The eyes are a fixed, known distance apart. The incoming images are analyzed for similarities, and then one image is superimposed. The distance from the similar point on one image from the point on the other then forms the base of a right triangle. The angle of the hypotenuse and the length of the base(distance between the eyes) is known, therefore you can judge distance to the object in focus. The art lies in recognizing similarities, from what I understand.
I think that a neural net would certainly allow you to optimize border recognition, and that certain levels of camera contrast would allow greater precision. The idea, I think, is to map the immediate environment in 3D from the robots perspective. If it has already encountered an object, it should already have a model of it in it's database, and could tag a certain area of the screen as "object_Beer_Bottle047", and instead of actively scanning the bottle itself, it removes the area from active analysis(skips over the particular required overlaps corresponding with the known object), until either the bottle is removed from the vicinity, or is changed enough to warrant a new situation (such as falling of a table and being broken.)
So, a recap... two images are fed to the analyzing program. One is static, one is moved until a similarity can be aligned. The program places both side by side, and does a first pass 'find similarities' routine, and then notes the position of the similarities on the fixed point image. The mobile picture is superimposed onto the static image, pixel by pixel, each pixel representing a level of 3D resolution. When similarities are aligned, the positions are noted, providing an x,y,z coordinate relative to the bot's eyes. When similarities share certain parameters (light conditions, color, position, shared shadow, etc.) then the coordinates noted during the stereo analysis are combined to form a 3D model of the perceived object.
Using more cameras would increase recognition of borders and increase depth resolution, I think, by providing more angles of analysis. 4 cameras would provide 6 angles of perception, 5 would give 11 angles. I'm sure at some point the power, processing, and cost requirements make it pretty unworkable to include lots of 'eyes,' but on the other hand, with a bunch of cheap cameras, you could get really good resolution for realtime stereoscopic vision. Also, having more than 2 opens up the possibilities of multiple focus points, since a bot has no inherent 'train of thought' limitation.
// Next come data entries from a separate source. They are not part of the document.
Q: What does DFT-r2SCAN give for the La2O3(100) surface (Pbcn, #60)?
A: The E_vac − E_VBM is 3.92 eV.

Task: estimate the DFT-r2SCAN result for the PdNb9As7(11-20) surface (P-6, #174).
Answer: specific surface energy 1.79 J/m^2

Q: What does DFT-r2SCAN give for TiBa3N3 (P6_3/m, #176) (remark: the magnetic order is undecided)?
A: The site magnetic moment (max.) is 0.14 Bohr magnetons, the spontaneous magnetization is 0.03 T and the unsigned degree of spin polarisation at EF is 31 %.

Q: What does r2SCAN+rVV10 give for CrBi2S4 (Pnma, #62) (remark: the magnetic order is undecided)?
A: The magnetic moment is 0.44 μB per atom.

r2SCAN + spin-orbit coupling run on Cs₃Pb₂Br₃Cl₄ in Immm, no. 71 finished: valence-band spin splitting = 0.00 meV, valence-band spin-splitting constant = 0.00 eV Å, SOC-induced conduction-band spin splitting = 0.00 meV, spin-splitting strength α in the conduction band = 0.00 eV Å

It can handle multicameral thought as easily as the programmer can create a thread.
Anyway, 3D stereo vision is limited only by processor speed and camera resolution, which can be simulated by using multiple low res cameras, which has the added benefit of increased z resolution. I know there have to be really really cheap cameras out there because they are ubiquitous in cell phones, and I can buy a webcam for $10 at tigerdirect.
So machine vision, in theory, shouldn't be too great a hurdle. Obviously the 1" resolution at up to 6 kilometers isnt gonna be within reasonable bot expectations (unless the army supply truck tips on the highway near my house and I happen to be driving by. eh heh.) I think a .5 cm resolution at up to 40 feet should be very reasonable, and the closer something gets the better the detail. Also, the cameras dont have to be the same resolution, they just have to have a known position and the images have to be the same size.